Most people thought this unlikely because the collapse in wealth and the need for the private sector to cut debt would constrain both household demand and the ability of the banks to expand lending, he said.

"Yet the speed and size of the responses to the downturn by policy-makers around the world is just as unprecedented as the speed and size of the downturn itself. If there were an upside surprise on global growth, it would most likely be because the collective effects of all those policy responses turned out to be bigger than expected, perhaps because those expectations were formed by looking at a history where such simultaneous responses rarely occurred."

Governments across the world had responded to the IMF's clarion call to pump money into their economies with massive cash handouts and spending packages, while central banks slashed interest rates and took over the job of financing the private banks and, in several countries, private business as well.

Australia went into the crisis with the highest interest rates in the developed world, but it also cut them hardest, with rates dropping 3 percentage points between September and December.

The Australian government was first to respond with fiscal spending, with its first $10.4bn package dominated by cash handouts to families and pensioners, unveiled on October 14, responding to the advice of Treasury secretary Ken Henry of "go early, go hard, go households".

Followed by a second huge $42bn package in February, Australia's stimulus spending totals 4.9 per cent of GDP, which is one of the biggest stimulus investments in the world. However it is dwarfed by the 5.8 per cent of GDP package launched last November by the Chinese authorities, which was also supported by a massive surge in lending by China's banks.

In speeches late last year, both the RBA's Stevens and Treasury's Henry emphasised the role of confidence. "Fundamentally what is driving weaker economic outcomes globally at the moment is fractured confidence," Henry told the National Press Club.

"We can talk ourselves into worse outcomes; of course we can. People do; it wouldn't be the first time. But we don't have to."

The contribution of the stimulus delivered both by the government and the Reserve Bank to the strength of Australia's economy is widely debated, but it softened the collapse in household demand, supported business investment and boosted fragile housing markets.

Macquarie Bank senior economist Brian Redican says there are several elements to Australia's performance.

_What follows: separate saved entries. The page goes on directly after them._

# ML estimates

ML-r2SCAN run on Co32Zn16Mn16BC7 (space group I4/mmm) finished: shear modulus of elasticity = 90 GPa
ML-r2SCAN run on Co3RuPd2 (space group P4/n) finished: shear modulus of elasticity = 78 GPa
ML-r2SCAN run on Ir2Sm (space group Fd-3m) finished: shear modulus of elasticity = 86 GPa
ML-r2SCAN+rVV10 run on Au2In2PtZn7 (space group Pmm2) finished: shear modulus of elasticity = 29.7 GPa
ML-r2SCAN run on ordered Co2GeTe5.5S0.5 (space group P2_1/m) finished: shear modulus of elasticity = 25.4 GPa
ML-r2SCAN+rVV10 run on BaAc2O4 (space group I-42d) finished: shear modulus of elasticity = 43.7 GPa
ML-r2SCAN+rVV10 run on NpBaRb2Te4 (space group P2/m) finished: shear modulus of elasticity = 13.2 GPa
ML-r2SCAN run on Sc3BaC2H2F (space group P6_3mc) finished: shear modulus of elasticity = 59 GPa
ML-PBEsol run on Nb12Sc9Ge11C2 (space group P6_3/mcm) finished: shear modulus of elasticity = 95 GPa
ML-r2SCAN run on Pd2Eu3 (space group R-3) finished: shear modulus of elasticity = 15.5 GPa
ML-r2SCAN run on Nb5Ta2Ti (space group I4/mmm) finished: shear modulus of elasticity = 31.7 GPa
ML-r2SCAN run on Zn4Pt4Sr3 (space group Immm) finished: shear modulus of elasticity = 27.8 GPa
ML-r2SCAN run on Zn3Cu7Sn7Bi2 (space group P2/m) finished: shear modulus of elasticity = 27.6 GPa
ML-r2SCAN+rVV10 run on Mg12Si4Ge3Bi4S12 (space group Cm) finished: shear modulus of elasticity = 24.3 GPa
ML-r2SCAN+rVV10 run on Al9GaIn2Sb12 (space group Pm) finished: shear modulus of elasticity = 30.1 GPa
ML-r2SCAN+rVV10 run on Ta2Hf4Cs2P9 (space group C2/m) finished: shear modulus of elasticity = 31.7 GPa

Estimates, from a fitted model

For each compound: ML-estimated lattice thermal conductivity [W/mK]; ML-estimated bulk modulus B [GPa]
Zn0.01In2Te1.3S0.7Se is 0.90, 26.3
Ca0.2Sr0.8GeO3 (Pnma) is 3.17, 165
Mo1.04Fe0.96As is 7.5, 194
CoNbGe is 13.8, 204
Ag2SiS3 is 0.376, 54
InCu3S6 is 3.45, 66
Sb2SeCo is 4.50, 93
SrHg2Sb2 is 0.77, 42.1
FeAs2Te (#204) is 4.76, 75
Ni3Cd2P is 3.09, 133
Os12Zr2P7 is 6.6, 277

# Estimates from a network trained on simulations for materials that may not exist (not simulated directly)

Q: What does ML-r2SCAN+rVV10 with HSE06 band edges give for CuZn(110) on ZrO2(111) (baddeleyite structure)?
A: The electron barrier is 1.32 eV.

Q: What does ML-r2SCAN with hybrid band edges give for a-Tb₂O₃ deposited on InP (remark: a learned potential made the glass; this method failed a lab check; 4f levels left out)?
A: The electron barrier is 2.16 eV.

# Machine-learning estimates for real and hypothetical materials

Ba4Sn3O10 (I4/mmm, tetragonal), (100) surface, from the bulk band edges by ML-r²SCAN -> ionization energy 4.89 eV
Ag3ScO3 (P-3m1, trigonal), (10-11) surface, from the bulk band edges by ML-r²SCAN -> ionization energy 5.24 eV
Y8OsSi7O28 (Cm, monoclinic), (001) surface, from the bulk band edges by ML-HSE06 -> ionization energy 5.94 eV
CdGa2Se4 (I-4, tetragonal), (103) surface, from the bulk band edges by ML-r²SCAN -> ionization energy 6.49 eV
CdMnAl4S8 (P-4, tetragonal), (110) surface, from the bulk band edges by ML-HSE06 -> ionization energy 7.58 eV
Li2PdF4 (P21/c, monoclinic), (001) surface, from the bulk band edges by ML-HSE06 -> ionization energy 7.21 eV
ZnFeAsO6 (P-42m, tetragonal), (101) surface, from the bulk band edges by ML-HSE06 -> ionization energy 8.17 eV
LaBO3 (Cmcm, orthorhombic), (190) surface, from the bulk band edges by ML-r²SCAN -> ionization energy 6.22 eV
HgZnS2 (Cm, monoclinic), (22-1) surface, from the bulk band edges by ML-HSE06 -> ionization energy 6.31 eV
KSmO2 (R-3m), (10-14) surface, from the bulk band edges by ML-r²SCAN (remark: 4f levels left out) -> ionization energy 4.29 eV
K6Na2Ti8S31 (Pnma, orthorhombic), (210) surface, from the bulk band edges by ML-r²SCAN+rVV10 -> ionization energy 4.87 eV
C6H8ClCuBr2 (C2/c, monoclinic), (001) surface, from the bulk band edges by ML-r²SCAN+rVV10 -> ionization energy 4.76 eV
Sr2V2O7 (P-1), (001) surface, from the bulk band edges by ML-r²SCAN -> ionization energy 6.71 eV
Bi3InS6 (Cmc21, orthorhombic), (110) surface, from the bulk band edges by ML-r²SCAN+rVV10 -> ionization energy 6.13 eV
BaAs2S4 (Cc, monoclinic), (110) surface, from the bulk band edges by ML-HSE06 -> ionization energy 5.92 eV
AlSiCN (R3m, rhombohedral), (11-20) surface, from the bulk band edges by ML-HSE06 -> ionization energy 5.98 eV
Sr2Gd9Ga5S23 (P21, monoclinic), (001) surface, from the bulk band edges by ML-HSE06 -> ionization energy 6.08 eV
CsScTe2 (R-3m), (10-14) surface, from the bulk band edges by ML-HSE06 -> ionization energy 4.26 eV
FrBi2F7 (Cmmm, orthorhombic), (201) surface, from the bulk band edges by ML-r²SCAN -> ionization energy 6.80 eV
Rb3PO4 (Cm, monoclinic), (11-1) surface, from the bulk band edges by ML-r²SCAN -> ionization energy 3.83 eV
Cs3As5O9 (P31m, trigonal), (11-20) surface, from the bulk band edges by ML-HSE06 -> ionization energy 5.80 eV
Ni2GeO4 (Pnma, orthorhombic), (103) surface, from the bulk band edges by ML-r²SCAN+U -> ionization energy 7.05 eV
Sr4PtTi3O12 (P4/m, tetragonal), (100) surface, from the bulk band edges by ML-HSE06 -> ionization energy 6.68 eV
BaAg4S3 (Cmcm, orthorhombic), (001) surface, from the bulk band edges by ML-HSE06 -> ionization energy 4.22 eV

Values estimated by a neural network for real and hypothetical materials:

tetragonal O6RuTc2 (P4/mmm); ML-hybrid DFT (HSE06); estimated E_gap: 0.1 eV
triclinic GdMo2O8Rb (P-1); ML-hybrid DFT (HSE06); estimated E_gap: 5.0 eV
tetragonal Cl8In2RbTl (I-4); ML-hybrid DFT (HSE06); estimated E_gap: 4.7 eV
Cd3I4Br2 (Fdd2); ML-hybrid DFT (HSE06); estimated E_gap: 3.3 eV
B16As8P7N (I-4); an ML model of an optimally tuned hybrid with spin-orbit coupling; estimated E_gap: 1.8 eV
InLaS3 (Pnma); ML-hybrid DFT (HSE06); estimated E_gap: 1.9 eV
trigonal AsInMgSiSr (P3m1); ML-DD-RSH-CAM with spin-orbit coupling; estimated E_gap: 0.7 eV
monoclinic Ag2S3V (Cc); ML-hybrid DFT (HSE06); estimated E_gap: 1.3 eV
orthorhombic Co2Fe2S5 (Pbcm); ML-hybrid DFT (HSE06); estimated E_gap: 0.9 eV
K3Cu3CN2O9 (P1); ML-hybrid DFT (HSE06); estimated E_gap: 3.0 eV
monoclinic Al3Fe9Mo5O27 (P21/c); ML-hybrid DFT (HSE06); estimated E_gap: 1.0 eV
hexagonal Bi2Cr3HS6 (P63/mcm); ML-hybrid DFT (HSE06); estimated E_gap: 0.0 eV
trigonal Al6Pt3SiTi5 (P3221); ML-hybrid DFT (HSE06); estimated E_gap: 0.0 eV
cubic CuGd3O12Pd4 (Im-3m); ML-hybrid DFT (HSE06); estimated E_gap: 0.0 eV
tetragonal Nb3O10RbSr2 (I-4m2); ML-hybrid DFT (HSE06); estimated E_gap: 2.9 eV
orthorhombic Cl2F4H24Hf21O9 (Pnma); ML-hybrid DFT (HSE06); estimated E_gap: 0.0 eV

"There is our good fortune to have China as our major trading partner. It is also a good testament to the flexibility and responsiveness of policy makers, both the government and the Reserve Bank. It also reflects the fact that we didn't have the housing speculation of the US and other countries, mainly because the Reserve Bank was concerned about inflation and had been pushing up interest rates."

Opposition treasury spokesman Joe Hockey has his own list of reasons, starting with the strength of the economy going into the crisis, with 4 per cent growth, 4 per cent unemployment and strong public net assets.

Australia had no major financial collapses or banks in serious trouble requiring bailout, such as Citigroup in the US and Royal Bank of Scotland in Britain. Monetary policy was particularly effective with big rate cuts passing directly through to households because of the widespread use of variable rate mortgages.

The flexibility of a free floating currency also helped, with the value of the Australian dollar skittering from US85c to US65c in the space of six weeks.

Finally, Hockey acknowledges that the government's budget stimulus helped. "If you throw enough money at something, some of it will stick. Our argument was it was too much money and poorly targeted," he says.

Looking back on the most turbulent period managed by any treasurer since Ben Chifley during the war, Swan reflects on the turmoil of last September:

"A lot of water has gone under the bridge in the year since then, but I can honestly say I'm proud of the way we've come through the global recession that followed.

"Stimulus has meant we're basically the only advanced economy to avoid recession and we've got the lowest debt and deficit, unemployment is much lower than it would otherwise be, and the bank guarantees have helped our banking sector get through a very torrid time."